The truth is that Pokémon Red/Blue is hopelessly archaic nowadays, but in very specific ways. One of the biggest was the random wild Pokémon battles you could engage in to capture new Pokémon for your team. Normally it wasn’t a big deal since the random encounters are relegated to tall grass, but almost all of the dungeons in the games feature random Pokémon battles in every inch of them. Not only is the encounter rate elevated to an agonizing degree, but the novelty of catching Pokémon quickly wears off once you start encountering duplicates of ones you’ve already caught. Going through a cave is never any fun thanks to all the Zubats you encounter over and over again, after all.
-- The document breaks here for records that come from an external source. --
Relaxed structures: Pt2Ni2SiGe3

A uniaxial stress strained Pt2Ni2SiGe3 along [001]. Positive strain is tensile. Indices refer to the conventional cell of the ordered crystal (Pm). The atoms and the rest of the lattice relaxed, so that the only stress is the imposed one.

Pt2Ni2SiGe3 (Pm), relaxed in PBEsol (Quantum ESPRESSO):
{"group": "Pm", "cell": {"a": 5.381, "b": 3.565, "c": 5.984, "beta": 90.14}, "sites": [["Ge", "1a", 0.1665, 0, 0.4143], ["Ge", "1a", 0.7078, 0, 0.0837], ["Ge", "1b", 0.29, 0.5, 0.9152], ["Ni", "1a", 0.0016, 0, 0.7977], ["Ni", "1b", 0.9937, 0.5, 0.1988], ["Pt", "1a", 0.5112, 0, 0.6928], ["Pt", "1b", 0.503, 0.5, 0.3092], ["Si", "1b", 0.8262, 0.5, 0.5885]]}

Pt2Ni2SiGe3 (Pm), relaxed in PBE (CP2K):
{"group": "Pm", "cell": {"a": 5.449, "b": 3.628, "c": 6.12, "beta": 90.05}, "sites": [["Ge", "1a", 0.1697, 0, 0.5845], ["Ge", "1a", 0.7101, 0, 0.9168], ["Ge", "1b", 0.2868, 0.5, 0.085], ["Ni", "1a", 0.9992, 0, 0.208], ["Ni", "1b", 0.9956, 0.5, 0.7958], ["Pt", "1a", 0.511, 0, 0.3058], ["Pt", "1b", 0.5055, 0.5, 0.6918], ["Si", "1b", 0.822, 0.5, 0.4122]]}

Pt2Ni2SiGe3 (Pm), -0.5% uniaxial strain along [001], relaxed in PBEsol (Quantum ESPRESSO):
{"group": "Pm", "cell": {"a": 5.386, "b": 3.574, "c": 5.954, "beta": 90.15}, "sites": [["Ge", "1a", 0.1664, 0, 0.4135], ["Ge", "1a", 0.7075, 0, 0.0845], ["Ge", "1b", 0.2904, 0.5, 0.9143], ["Ni", "1a", 0.0018, 0, 0.7983], ["Ni", "1b", 0.9933, 0.5, 0.1982], ["Pt", "1a", 0.5114, 0, 0.6925], ["Pt", "1b", 0.5027, 0.5, 0.3094], ["Si", "1b", 0.8266, 0.5, 0.5892]]}

Pt2Ni2SiGe3 (Pm), -0.5% uniaxial strain along [001], relaxed in PBE (CP2K):
{"group": "Pm", "cell": {"a": 5.457, "b": 3.634, "c": 6.089, "beta": 90.03}, "sites": [["Ge", "1a", 0.1695, 0, 0.5853], ["Ge", "1a", 0.7096, 0, 0.916], ["Ge", "1b", 0.2875, 0.5, 0.0855], ["Ni", "1a", 0.9993, 0, 0.2074], ["Ni", "1b", 0.9951, 0.5, 0.7969], ["Pt", "1a", 0.5112, 0, 0.306], ["Pt", "1b", 0.5052, 0.5, 0.6913], ["Si", "1b", 0.8226, 0.5, 0.4115]]}

Pt2Ni2SiGe3 (Pm), +0.5% uniaxial strain along [001], relaxed in PBEsol (Quantum ESPRESSO):
{"group": "Pm", "cell": {"a": 5.374, "b": 3.557, "c": 6.014, "beta": 90.13}, "sites": [["Ge", "1a", 0.1667, 0, 0.4151], ["Ge", "1a", 0.7084, 0, 0.0828], ["Ge", "1b", 0.2895, 0.5, 0.916], ["Ni", "1a", 0.0014, 0, 0.7969], ["Ni", "1b", 0.994, 0.5, 0.1995], ["Pt", "1a", 0.5109, 0, 0.6931], ["Pt", "1b", 0.5032, 0.5, 0.3088], ["Si", "1b", 0.8258, 0.5, 0.5878]]}

Pt2Ni2SiGe3 (Pm), +0.5% uniaxial strain along [001], relaxed in PBE (CP2K):
{"group": "Pm", "cell": {"a": 5.441, "b": 3.622, "c": 6.151, "beta": 90.07}, "sites": [["Ge", "1a", 0.17, 0, 0.5838], ["Ge", "1a", 0.7107, 0, 0.9175], ["Ge", "1b", 0.2862, 0.5, 0.0843], ["Ni", "1a", 0.9991, 0, 0.2089], ["Ni", "1b", 0.996, 0.5, 0.7951], ["Pt", "1a", 0.5108, 0, 0.3054], ["Pt", "1b", 0.5057, 0.5, 0.6922], ["Si", "1b", 0.8215, 0.5, 0.4128]]}

Pt2Ni2SiGe3 (Pm), +1% uniaxial strain along [001], relaxed in PBEsol (Quantum ESPRESSO):
{"group": "Pm", "cell": {"a": 5.37, "b": 3.549, "c": 6.044, "beta": 90.13}, "sites": [["Ge", "1a", 0.1669, 0, 0.4159], ["Ge", "1a", 0.709, 0, 0.0821], ["Ge", "1b", 0.289, 0.5, 0.9168], ["Ni", "1a", 0.0011, 0, 0.7962], ["Ni", "1b", 0.9944, 0.5, 0.2001], ["Pt", "1a", 0.5107, 0, 0.6935], ["Pt", "1b", 0.5035, 0.5, 0.3085], ["Si", "1b", 0.8253, 0.5, 0.5871]]}

Pt2Ni2SiGe3 (Pm), +1% uniaxial strain along [001], relaxed in r2SCAN (VASP):
{"group": "Pm", "cell": {"a": 5.389, "b": 3.559, "c": 6.107, "beta": 90.02}, "sites": [["Ge", "1a", 0.1695, 0, 0.4183], ["Ge", "1a", 0.7118, 0, 0.0808], ["Ge", "1b", 0.2855, 0.5, 0.9178], ["Ni", "1a", 0.9985, 0, 0.792], ["Ni", "1b", 0.9972, 0.5, 0.2047], ["Pt", "1a", 0.5085, 0, 0.6968], ["Pt", "1b", 0.506, 0.5, 0.3052], ["Si", "1b", 0.8229, 0.5, 0.5844]]}

Pt2Ni2SiGe3 (Pm), +1% uniaxial strain along [001], relaxed in PBE (CP2K):
{"group": "Pm", "cell": {"a": 5.434, "b": 3.615, "c": 6.181, "beta": 90.08}, "sites": [["Ge", "1a", 0.1703, 0, 0.5831], ["Ge", "1a", 0.7113, 0, 0.9182], ["Ge", "1b", 0.2855, 0.5, 0.0837], ["Ni", "1a", 0.9989, 0, 0.2095], ["Ni", "1b", 0.9964, 0.5, 0.7941], ["Pt", "1a", 0.5106, 0, 0.3051], ["Pt", "1b", 0.506, 0.5, 0.6927], ["Si", "1b", 0.821, 0.5, 0.4135]]}

Pt2Ni2SiGe3 (Pm), +1% uniaxial strain along [001], other dimensions held, relaxed in PBEsol (Quantum ESPRESSO):
{"group": "Pm", "cell": {"a": 5.381, "b": 3.565, "c": 6.044, "beta": 90.14}, "sites": [["Ge", "1a", 0.1675, 0, 0.4154], ["Ge", "1a", 0.7089, 0, 0.0827], ["Ge", "1b", 0.2888, 0.5, 0.9161], ["Ni", "1a", 0.0008, 0, 0.7959], ["Ni", "1b", 0.9947, 0.5, 0.2004], ["Pt", "1a", 0.5105, 0, 0.6936], ["Pt", "1b", 0.5038, 0.5, 0.3084], ["Si", "1b", 0.8248, 0.5, 0.5875]]}

Pt2Ni2SiGe3 (Pm), +1% uniaxial strain along [001], other dimensions held, relaxed in PBE (CP2K):
{"group": "Pm", "cell": {"a": 5.449, "b": 3.628, "c": 6.181, "beta": 90.05}, "sites": [["Ge", "1a", 0.1709, 0, 0.5834], ["Ge", "1a", 0.7113, 0, 0.9178], ["Ge", "1b", 0.2853, 0.5, 0.0843], ["Ni", "1a", 0.9985, 0, 0.2097], ["Ni", "1b", 0.9968, 0.5, 0.7939], ["Pt", "1a", 0.5105, 0, 0.305], ["Pt", "1b", 0.5063, 0.5, 0.6928], ["Si", "1b", 0.8204, 0.5, 0.4132]]}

There’s a lot of pleasing friction in Pokémon games that isn’t the slogfest that are random battles. Pokémon trainer battles are pretty much the star of the games for this reason. Not only do you get to fight powered-up Pokémon with your team, you also get a wider variety of opponent team makeups. The Zubat problem doesn’t apply here thanks to how curated and varied your opponents are, not to mention it makes the grind of leveling up your Pokémon pleasing thanks to enhanced experience points and the thrill of defeating a trainer. You’ll do everything in your power to avoid the random battles after a certain point, but you’ll never want to skip a single trainer battle. Wild Pokémon battles and trainer battles just don’t compare.

The act of capturing Pokémon was also annoying, if we’re being honest with ourselves. You had to lower a creature’s HP low enough without killing it, then throw a Pokéball at it in the hopes that you’ve done enough damage to capture it. Status effects also help wear them down, and special moves like False Swipe which will never knock them out are also available. The thing is that these are the things about catching Pokémon that no one remembers fondly. What people remember is the three twitches a thrown ball makes before it clicks shut and you successfully capture a Pokémon. They remember the epic battles with legendary Pokémon that culminate in you taking control of something incredibly powerful. They even remember the weird urban legends associated with Pokémon catching, like if you hit Up and B at just the right time, it makes catching something easier – a notion that, while not true, proved that there was something elementally appealing about catching Pokémon that the whittling down of HP never really captured.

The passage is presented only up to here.